**PASSAGE PROVIDED:**
- Opening Delimiter -
The Kent Test — What the Exam Looks Like

The Kent Test is sat in September of Year 6 and is administered by GL Assessment. It covers three main areas: English, mathematics, and reasoning (both verbal and non-verbal). The English paper tests reading comprehension, grammar, punctuation, and spelling. The mathematics paper covers the full KS2 curriculum but at speed and with questions that require children to apply knowledge flexibly, not just recall procedures. The reasoning sections — verbal and non-verbal — test the ability to identify patterns, complete sequences, and work with language and logic in ways that are rarely taught explicitly in school.

Timing is a significant factor. Children must work quickly and accurately across all sections. The non-verbal reasoning in particular surprises many children who have never seen that question format before. A child encountering spatial reasoning or code-breaking style questions for the first time in the actual exam is at a serious disadvantage. Familiarity with the format is not optional — it is a core part of preparation.

One concrete tip specific to the Kent Test: practise verbal reasoning under timed conditions from an early stage. Many children can answer verbal reasoning questions correctly when given unlimited time, but the Kent Test requires sustained accuracy at pace. Drilling individual question types — such as word analogies, letter sequences, and hidden words — in short, timed bursts is far more effective than working through long practice papers without time pressure.

About Tonbridge Grammar School — Selectivity, Places, and What to Expect

Tonbridge Grammar School is a highly regarded selective girls' grammar school located in Tonbridge, Kent. It is consistently ranked among the strongest grammar schools in West Kent, with excellent academic outcomes at GCSE and A-level and a strong record of university progression, including to Russell Group institutions. The school has a reputation for academic rigour, a broad curriculum, and high expectations of its students.

Entry is through the Kent Test, but achieving a qualifying score is only part of the picture. Tonbridge Grammar School is oversubscribed, and distance from the school plays a significant role in admissions once the academic threshold is met. Families should research the admissions criteria carefully and not assume that a qualifying score guarantees a place. The academic bar here is genuinely high — this is not a school where borderline preparation is likely to be sufficient.

Common Weaknesses and How to Address Them Before the Test

In our experience preparing children for the Kent Test, the same gaps appear repeatedly. Addressing these early gives children the best chance of performing at the level Tonbridge Grammar School requires:

A Month-by-Month Preparation Plan

Year 5, January to July: This is the foundation phase. Focus on building core skills — reading widely, securing times tables, and introducing verbal and non-verbal reasoning question types for the first time. There is no need for intensive test practice yet, but regular, structured sessions of 30 to 45 minutes two or three times a week establish good habits and identify gaps early.
- Closing Delimiter -
**EXERCISE DESCRIPTION:**
Use the passage on the Kent Test and Tonbridge Grammar School to answer these questions.
1. Which organization administers the Kent Test?
2. In addition to a qualifying score, what plays a significant role in admissions to Tonbridge Grammar School?
3. How long should the regular, structured sessions last in the January to July phase of Year 5?

**RECORDED DATA:**
- Opening Delimiter -
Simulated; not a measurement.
{"formula": "Cu2ZnSiSe4", "space_group": "Pmn2_1", "property": "vacancy", "of": {"defect": "Zn vacancy", "charge": 0}, "method": {"name": "r²SCAN supercell, relaxed in a fixed cell", "program": "dft", "known_error": "In 25 pure metals the vacancy's energy was 0.3 eV from the measured one on average and up to 1.1 eV off, and five vacancies other than O's in compounds with a gap were 0.2 to 1.1 eV too low; no alloy or metallic compound was checked, and of magnetic compounds only two oxides, whose O vacancies were 0.3 and 0.9 eV too high."}, "notes": ["It is in a supercell of 64 atoms that repeats every 12.1 Å.", "In the compound the chemical potential of Zn is at most its element's, and wherever it is lower, the vacancy costs less by as much.", "This functional tends to spread holes that may really be localised, with a distortion and a deep level, and no starting structure was made to localise a single one.", "Only the neutral defect was calculated, though in a crystal with a gap a charged one may cost less.", "The remaining notes are on the crystal's structure and ground state.", "r²SCAN puts Cu's and Ag's filled d levels too high, so such a compound's gap is typically 0.6 to 1.1 eV too narrow, and can close."], "caution": "Some of these results are doubtful; see the notes after them.", "values": {"formation_energy_with_its_atom_put_in_its_element_eV": 1.35, "the_same_with_no_atom_moved_eV": 1.76, "element_as": "hcp Zn (space group P6_3/mmc)", "change_of_net_moment_muB": 0.0}, "structure": {"cell": {"a": 7.738, "b": 6.772, "c": 6.452}, "sites": [["Cu", "4b", 0.2478, 0.1732, 0], ["Zn", "2a", 0, 0.3484, 0.4898], ["Si", "2a", 0, 0.6687, 0.9899], ["Se", "2a", 0, 0.3493, 0.8726], ["Se", "2a", 0, 0.6813, 0.3471], ["Se", "4b", 0.2399, 0.8369, 0.8703]], "relaxed_in": "r²SCAN", "starting_structure": "a calculated one from the Materials Project"}, "ground_state": {"method": "r²SCAN", "program": "dft", "energy_above_hull_meV_per_atom": 4, "magnetic_order": "none"}, "notes_on_the_results": {"notes": ["Relaxing moves the nearest atoms: 4 Se by 0.06 to 0.21 Å inwards.", "The crystal's gap in r²SCAN is 0.92 eV, and the vacancy leaves 2.0 holes in the valence band or near it. Electrons or holes crowd the band of so small a cell, and an estimate of that, 0.35 eV, has been taken off the energy. Even so, the vacancy's energy can lie 0.5 eV from a lone one's.", "A learned potential (PET-OMat) gave DFT its first guess, and found no other low minimum by pushing the atoms around this vacancy. Four further starting structures for DFT had a new bond between two of the vacancy's anions. Those gave no clearly lower form."]}, "run_times": {"this_property": ["The learned potential PET-OMat, relaxations of a supercell with a vacancy (63 atoms, 1 defect position): 23 s on 16 vCPUs (Intel Xeon).", "r²SCAN relaxation in a fixed cell, 6 runs (2×2×2 k-mesh): from 48 s (63 atoms, 5 steps) to 1.9 min (63 atoms, 8 steps) on 16 vCPUs (AMD EPYC), summing to 8.2 min.", "r²SCAN single point, 12 runs (63 atoms): from 62 s (2×2×2 k-mesh) to 2.2 min (2×2×2 k-mesh, spin-polarised) on 16 vCPUs, summing to 20 min.", "r²SCAN single point, 2 runs (16 atoms): 23 s (32 k-points) and 51 s (108 k-points) on 4 vCPUs (Intel Xeon).", "Together these used 7.6 vCPU-hours.", "Its runs, timed or not, include those on the perfect crystal, but not any shared ones behind its element's energy."]}}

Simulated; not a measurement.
{"formula": "Ca2BiO2(AsO4)", "space_group": "Cmc2_1", "property": "relaxed structure and formation energy", "method": {"name": "r²SCAN", "program": "dft", "known_error": "On oxides and halides in our tests, it missed measured formation enthalpies by 0.07 eV per atom and volumes by 1% on average. Its competing phases and elements may have used any of our builds. Put on one zero, their energies agreed within 0.13 meV per atom in nine of ten, but about one magnetic run in fifty ended in another state."}, "notes": ["A learned potential took the relaxation's first steps, and DFT finished it. No distortion of lower symmetry was looked for, except any that an order of spins or orbitals brings, so the crystal may be unstable against one.", "The values with spin–orbit coupling rest on a further run, with no atom moved. All the others leave it out. In our tests on four compounds of Pb, formation energies lay 0.12 eV per atom below measured enthalpies on average without the coupling, and 0.03 below with it.", "The hull is built from a list of measured and predicted phases of these elements, in the same method. Most of those were relaxed by a learned potential and then loosely by DFT, which in a few left the potential's cell as it was.", "Without spin–orbit coupling, which lowers free atoms of Tl, Pb, Bi and Po, the cohesive energy is too high.", "A label such as O1 counts that element's sites, in the structure's order.", "Our list of phases has no other structure of this formula, so none was compared.", "With spin–orbit coupling a gap in r²SCAN is usually too narrow, so it needn't be nearer the real one than the gap without."], "values": {"formation_energy_eV_per_atom": -2.306, "energy_above_hull_meV_per_atom": 0, "cohesive_energy_eV_per_atom": 4.94, "band_gap_eV": 3.8, "gap_is_direct": false, "least_direct_gap_eV": 3.85, "density_g_per_cm3": 5.2, "volume_Å3_per_atom": 14.69, "magnetic_order": "none", "formation_energy_with_spin_orbit_eV_per_atom": -2.263, "band_gap_with_spin_orbit_eV": 3.45, "least_direct_gap_with_spin_orbit_eV": 3.47, "dimensions_of_bonding": 3, "is_polar": true, "nearest_neighbours_Å": {"As–O": 1.69, "Bi–O": 2.2, "Ca–O": 2.29}, "neighbours": {"Ca": "7 O at 2.29 to 2.75 Å", "Bi": "4 O (2 at 2.20 and 2 at 2.24 Å) [BiO₄, all to one side, with angles of 74, 76, 78 and 122°]", "As": "4 O (1 at 1.69, 2 at 1.70 and 1 at 1.71 Å) [AsO₄ tetrahedron, angles 104 to 115°]", "O1": "1 As at 1.71 Å and 4 Ca (2 at 2.60 and 2 at 2.75 Å)", "O2 and O4": "1 As at 1.69 to 1.70 Å and 2 Ca at 2.37 to 2.55 Å", "O3": "2 Bi at 2.20 and 2.24 Å and 2 Ca at 2.29 and 2.32 Å"}, "shortest_distances_of_other_pairs_Å": {"Ca–Ca": 3.5, "Bi–Bi": 3.51, "Ca–Bi": 3.56}, "lowest_mixture_of_other_formulas": [{"formula": "Ca3(AsO4)2", "space_group": "R3", "share_of_atoms": 0.65, "formation_energy_eV_per_atom": -2.496, "structure_is_from": "the Materials Project"}, {"formula": "CaBi2O4", "space_group": "C2/c", "share_of_atoms": 0.35, "formation_energy_eV_per_atom": -1.875, "structure_is_from": "the Materials Project"}], "energy_above_that_mixture_meV_per_atom": -28}, "measured": ["Measured at an unlisted temperature: a = 8.885 Å, b = 11.972 Å and c = 5.545 Å (Radosavljevic et al., International Journal of Inorganic Materials 2, 543, 2000; COD 1526311). The relaxed volume is 0.4% smaller. In the measured cell, the relaxed fractional coordinates put every atom within 0.04 Å of its measured place.", "Measured: volume 14.75 Å³/atom (diffraction)."], "structure": {"cell": {"a": 8.872, "b": 11.927, "c": 5.553}, "sites": [["Ca", "8b", 0.1973, 0.1061, 0], ["Bi", "4a", 0, 0.4099, 0.0096], ["As", "4a", 0, 0.1821, 0.4561], ["O", "4a", 0, 0.0522, 0.3276], ["O", "4a", 0, 0.1823, 0.7599], ["O", "8b", 0.1523, 0.4977, 0.7498], ["O", "8b", 0.1566, 0.2447, 0.344]], "relaxed_in": "r²SCAN", "before_relaxation": {"source": "a measured one from the Crystallography Open Database", "space_group": "Cmc2_1", "cell": {"a": 8.885, "b": 11.972, "c": 5.545}, "sites": [["Ca", "8b", 0.1978, 0.1068, 0], ["Bi", "4a", 0, 0.4116, 0.013], ["As", "4a", 0, 0.1822, 0.458], ["O", "4a", 0, 0.0531, 0.33], ["O", "4a", 0, 0.1802, 0.765], ["O", "8b", 0.1509, 0.4981, 0.748], ["O", "8b", 0.1547, 0.2432, 0.347]]}}, "notes_on_the_results": {"notes": ["Through its 7 O, Ca shares a face with 1 Ca, edges with 2 Ca, 1 Bi and 1 As, and corners with 4 Ca, 2 Bi and 3 As. Through its 4 O, Bi shares edges with 2 Ca and 2 Bi, and corners with 4 Ca. Through its 4 O, As shares edges with 2 Ca, and corners with 6 Ca.", "The formation energy is relative to fcc Ca, rhombohedral Bi, black As (not its usual form) and O₂ molecules.", "The relaxed crystal is itself among the listed phases, one from the Materials Project, and the Materials Project or the COD lists a sample in its space group.", "No moments survive from a start with parallel spins.", "The band gap is indirect, from the zone-boundary point k = (0, 1, 0) to the zone-boundary point k = (0.5, 0.5, 0). The least direct gap lies at the zone-boundary point k = (0.5, 0.5, 0). Here k is in the reciprocal axes of the conventional cell.", "Without spin–orbit coupling, a wide gap in r²SCAN of an oxide of Bi is typically within about 10% of the measured edge of absorption."]}, "run_times": {"relaxation_and_ground_state": ["r²SCAN single point, 2 runs (20 atoms): 14 s (24 k-points) and 32 s (36 k-points, spin-polarised) on 4 vCPUs (AMD EPYC).", "r²SCAN single point (20 atoms, 175 k-points): 13 s on 16 vCPUs (AMD EPYC).", "r²SCAN relaxation (20 atoms, 36 k-points, 6 steps): 12 s on 16 vCPUs (AMD EPYC).", "r²SCAN single point with band energies (20 atoms, 36 k-points, bands at 58 k-points): 15 s on 16 vCPUs (AMD EPYC).", "r²SCAN single point with band energies (20 atoms, 36 k-points, bands at 24 k-points): 31 s on 4 vCPUs (AMD EPYC).", "r²SCAN+SOC single point with band energies, 2 runs (20 atoms, 24 k-points): 24 s (with a search for the band edges over many further k-points) and 27 s (bands at 12 k-points) on 16 vCPUs (AMD EPYC).", "Together these used 29 vCPU-minutes."]}}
- Closing Delimiter -
**EXERCISE OUTPUT:**
1. The Kent Test is administered by GL Assessment.
2. Distance from the school plays a significant role once the academic threshold is met.
3. The sessions should last 30 to 45 minutes.